In any case, her embrace of the new has had a salutary effect - in one of those curious twists, Burko's paintings have become increasingly expressionistic and painterly as she has been simultaneously articulating her eye through the clarifying lens of photography.
Her latest photographs, on the ground floor of Locks Gallery, take on some of the subjects she has painted - the lakes, glaciers, and mountains of Montana and Wyoming - but Burko's aerial perspective (she's looking down more than forward, as she does in her paintings) and the cropping of her images make it difficult for viewers to gauge distances, much less determine what their physical relationship might be to the landscape in question. Other than the series' title, the pictures making up "Over Montana Glacier National Park" offer no clues as to where Burko might have been to shoot these discombobulating aerial images. (From a helicopter with its door removed, it turns out.)

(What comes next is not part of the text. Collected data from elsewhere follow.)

Machine-learning estimates for real and hypothetical materials (not simulated directly):

[ML-r²SCAN+rVV10] Al3CdGa2Te9 [P4/mnc]: average acoustic velocity = 1.79 km s⁻¹
[ML-DFT (r2SCAN)] AgSn2(PO4)3 [R-3]: ionic part of the relative permittivity = 5.6
[ML-DFT (r2SCAN)] Nb2CuP [P21/m]: visible light transmittance of a 10 nm film = 21.4 %
[ML-DFT (r2SCAN)] La3CuO6 [P-1]: ν = 0.321
[ML-hybrid DFT (HSE06)] Ga3AlSb4 [I-42m], O_{Sb} defect (remark: further charges may be stable): (0/−) thermodynamic transition level below the conduction band edge = 0.64 eV
[ML-DFT (r2SCAN)] Co3Ag12Ge2Ir2Pt [Pm]: ν = 0.364
[ML-DFT (r2SCAN)] CaLa2O2(OH)4 [P-1]: ZPE = 126 meV/atom
[ML-r²SCAN+rVV10] SrSbSe2F [P4/nmm]: in-plane (ab) hole effective mass = 0.090 m0
[ML-DFT (r2SCAN)] SrLi2BS4 [I-42m]: N(EF) = 0.417 per eV per atom
[ML-DFT (r2SCAN)] Ba8Ag2Zn [C2/m]: reflectance at the local minimum of the reflection spectrum = 41.1 %
[ML-r²SCAN with spin–orbit coupling] Rb3Li2Ge2P3 [Pmmn]: spin-splitting coefficient α for conduction electrons = 0.0000 eV Å
[ML-r²SCAN+rVV10 shifted to the HSE06 gap] Rb2DyCeSe4 [P2/m]: absorption coefficient at 589 nm from direct transitions = 0.0 per μm
[ML-r²SCAN+rVV10] half-Heusler yttrium platinum antimonide (110)/orthorhombic Sr2Sn(001) interface: shortest nearest-neighbour distance across the interface = 2.81 angstrom
[ML-DFT (r2SCAN)] Ta3W2Ru [P4/mmm]: product of resistivity and electron mean free path along the most favourable axis = 10.5 ×10⁻¹⁶ Ω m²
[ML-DFT (r2SCAN)] BaLaON [Pmc21], v_{La}^{×} defect, La-rich limit: change in total magnetic moment = 1.11 μ_B
[ML-DFT (r2SCAN)] K2Sn(NH2)6 [R-3]: electron Fröhlich parameter αe = 2.44
[ML-DFT (r2SCAN)] Zr5Al2ZnAg3Bi9 [I4/mcm]: ε″ (interband, 0.75 eV) = 39.8
[ML-DFT (r2SCAN)] Cr3FeAs4 [Pm]: product of resistivity and electron mean free path along the most favourable axis = 24.0 ×10⁻¹⁶ Ω m²
[ML-r²SCAN with HSE06 band edges] cadmium silicon diarsenide [I-42d], As_{Si} defect (remark: further charges may be stable): (+/0) thermodynamic transition level below the conduction band edge = 0.39 eV
[ML-DFT (r2SCAN)] YSc5Ir6 [Cmmm]: formation energy with SOC = -1.04 eV atom⁻¹
[ML-DFT (r2SCAN)] ScNi2Pt [I4/mmm]: average interband ε₂ between 800 and 2500 nm = 29.9
[ML-DFT (r2SCAN)] SrCo2Mg2C3 [Amm2]: magnitude of the spin polarisation of the Fermi-level density of states = 0.4 %
[ML-DFT (r2SCAN)] RuNiGa2 [Cm]: 633 nm reflectance = 52.5 %
[ML-DFT (r2SCAN)] Pd4IrGa5 [P4/mmm]: bulk modulus = 175 GPa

There are also parallels between Burko's photographic images and other forms of contemporary art and photography that I have never seen in her paintings. For instance, photographs from her "Mid Flight" series, which seem to offer a more straight-ahead perspective than the rest, faintly resemble the female silhouettes and body prints made by Ana Mendieta in sand, mud, and grass, as well as Mendieta's photographs documenting them. Burko's close-up photographs, taken in Bucks County, of the surface of water (which are something of an anomaly in this show, but representative of Burko's more intimate photographs of her everyday surroundings), are slightly reminiscent of the paintings of the British artist Kate Bright, who exhibits with Locks.